At Buffalo Hill Terrace, residents voted for Don and Jo Siblerud as their king and queen. Don grew up in the Flathead and met Jo while working in Alaska. The couple moved permanently back to the valley in 1963 when Don went to work for Flathead Electric Cooperative.

They have a son Paul and daughter Marcia. For years, they lived in Creston where they helped their neighbors Bob and Rowena Gatiss keep the well-known Gatiss Gardens which attracted hundreds of visitors each year.

Their son Paul and his wife, Elizabeth, now maintain those gardens. Jo and Don have three grandchildren.

At coronation ceremonies at The Springs at Whitefish, Cora Ellen Kerestes and Jim Motichka were crowned senior king and queen.

Kerestes grew up in Whitefish and graduated from high school in 1942 and took a job at age 17 with the War Department in Washington, D.C. After transferring with her job to New Jersey, she met her husband, Albert.

The two married in Whitefish and lived there for all of their 61 years of marriage. Kerestes and her husband loved square dancing and camping. They have a son Glenwood, a granddaughter and two great-granddaughters.

Motichka, affectionately known as “trouble,” was born and raised on a farm in Columbia Falls. He met his wife, Alice, at a barn dance while on leave from boot camp and they married in 1949.

He and Alice had two sons, Jack and Jim. Motichka worked several jobs including at a sawmill, logging and welding at Columbia Falls Aluminum Plant. He and Alice built and then  operated Rest a Day Campground until 1978.

Motichka is proud of helping start the Evergreen Fire Department in 1952.

In retirement, he has become well-known at The Springs for his sense of humor and love of cards.

At Whitefish Care and Rehab (formerly Colonial Manor), Veda Engebretson and Prent Hill reign as queen and king this year.

Engebretson, a native of Columbia Falls, was married to a railroader and raised two sons and a daughter.
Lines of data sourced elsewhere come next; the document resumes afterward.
# Simulated properties of KRbTlV3Cl9, polymorph F1 (part 6 of 7)

The nominal charges in KRbTlV3Cl9 are K +1, Rb +1, Tl +1, V +2 and Cl -1. A structure search gave the polymorphs and their orderings their names. “The learned potential” is the interatomic potential of that search. PET-MAD and PET-OMat are open learned potentials, and are named wherever they're used. Our DFT code, like VASP, is a plane-wave DFT code. These logs supplement a report on the compound, whose other calculations supply the inputs that aren't derived here.

## Core-level photoemission of KRbTlV3Cl9, polymorph F1

A core electron's binding energy is the cost of taking it out, and has two parts. The first is the depth of its level in the ground state, which follows the electrostatic potential at the atom. The second is the energy that the other electrons gain as they screen the hole. The second's change between crystals can outweigh the first's, so both are calculated. What the hole adds to the depth is E(hole) − E(ground) + the level in that supercell + the images' correction, or in a metal less the Fermi level in place of that correction. Softer PAW files move the zero of all levels, so a supercell's level differs from that in the crystal's own cell.

The depths come from the crystal's own cell, in r²SCAN+U at a cutoff of 500 eV, on the structure that r²SCAN+rVV10 relaxed. They are repeated in LAK, a meta-GGA of another design, for an error bar. A level includes exchange and correlation, and feels the potential over its own shell, so its shifts differ from shell to shell, and from those of the electrostatic potential at the core. The holes are made one at a time in supercells, in the same functional at 450 eV with the atoms held, and with softer PAW files for the atoms that only screen. They are made on sites that are picked to differ in depth and in neighbours, and each other site takes the screening of the one that is most like it in both.

Every energy with a hole holds a constant of that atom's PAW file, so the sums below aren't binding energies, and only their differences between crystals or sites have meaning. Each crystal's energies are counted from its own valence top, or from its Fermi level if it has no gap. A spectrometer counts from the Fermi level, whose place in a gap depends on the sample, so a measurement would shift all of one insulator's lines together, and their spacings are the safer test. Spin–orbit partners, multiplets and satellites aren't calculated.

Orderings of polymorph F1: F1-1996, P1, 60 atoms, standing for orderings with 44% of the polymorph's weight at 300 K; F1-975, P1, 60 atoms, standing for orderings with 29% of the polymorph's weight at 300 K.

Spins in F1-1996 are parallel (ferromagnetic), as relaxed, which need not be the lowest order; in F1-975 are parallel (ferromagnetic), as relaxed, which need not be the lowest order; in KVCl3 are parallel (ferromagnetic), as relaxed, which need not be the lowest order; in RbVCl3 are parallel (ferromagnetic), as relaxed, which need not be the lowest order; in TlVCl3 are parallel (ferromagnetic), as relaxed, which need not be the lowest order. U − J is 1 eV on V (set by HSE06's moment in polymorph F2), in r²SCAN and LAK alike. The orbitals' filling isn't controlled, so a shell that can be filled in several ways need not be in the lowest, or in the same one in every run.

For reference, KVCl3, RbVCl3 and TlVCl3 are relaxed in the same way and put through the same calculation. They made up the lowest mixture of competing phases at 0 K in the learned potential of the structure search. DFT may favour another mixture, so a sample that split could hold other phases, with other spectra.

### KRbTlV3Cl9, polymorph F1, ordering F1-1996

| 600 | −138 ± 62 | −114 ± 51 | +46 | −206 ± 80 |

Between 300 and 600 K the slope is (−206 − (−163))/300 = −0.143 meV/K. The patterns' own slopes in the supercell are −0.252, −0.346 and −0.047 meV/K, with a standard error of 0.088. The errors from the levels, the size and the amplitudes change between those temperatures by 0.008, 0.000 and 0.004 meV/K, and all four in quadrature give ±0.089 meV/K.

She enjoyed her role as a homemaker and was famous for making cinnamon rolls, collecting bells and writing poetry, and her love of traveling.

Engebretson now enjoys Western music, Bingo, crossword puzzles, eating out and shopping.

Hill was raised in Minneapolis where he was married and worked in hardware sales for years. He played hockey in younger days and remains athletic, still hitting the ball hard at baseball games.

Hill is a devoted Vikings football fan and enjoys singing, eating out, drives, television and movies.

Mary Grace Houlberg and Rudy Fry round out the Flathead Valley royalty as the queen and king selected this year at the Columbia Falls Montana Veterans Home. Both are World War II veterans.

Houlberg enlisted in 1943 and served until 1945. She activated again and served during the Korean War from 1953 to 1956. Houlberg met her husband, Poul, at an NCO club and they married in 1955.

At the vets home, Houlberg enjoys Bingo, manicures, ladies luncheons and reading.

Fry enlisted in the Navy in 1942 as a shipfitter and he served until 1945. He enlisted in the Army in 1950 and mostly trained recruits. He retired from the reserves in 1970.

He moved houses for 22 years. Fry got married to his wife, Arlene, in 1997 after they met at the Eagles Club in Kalispell in 1995. Fry also enjoys Bingo, crafts, wheelchair dancing, funny movies and going out to lunch.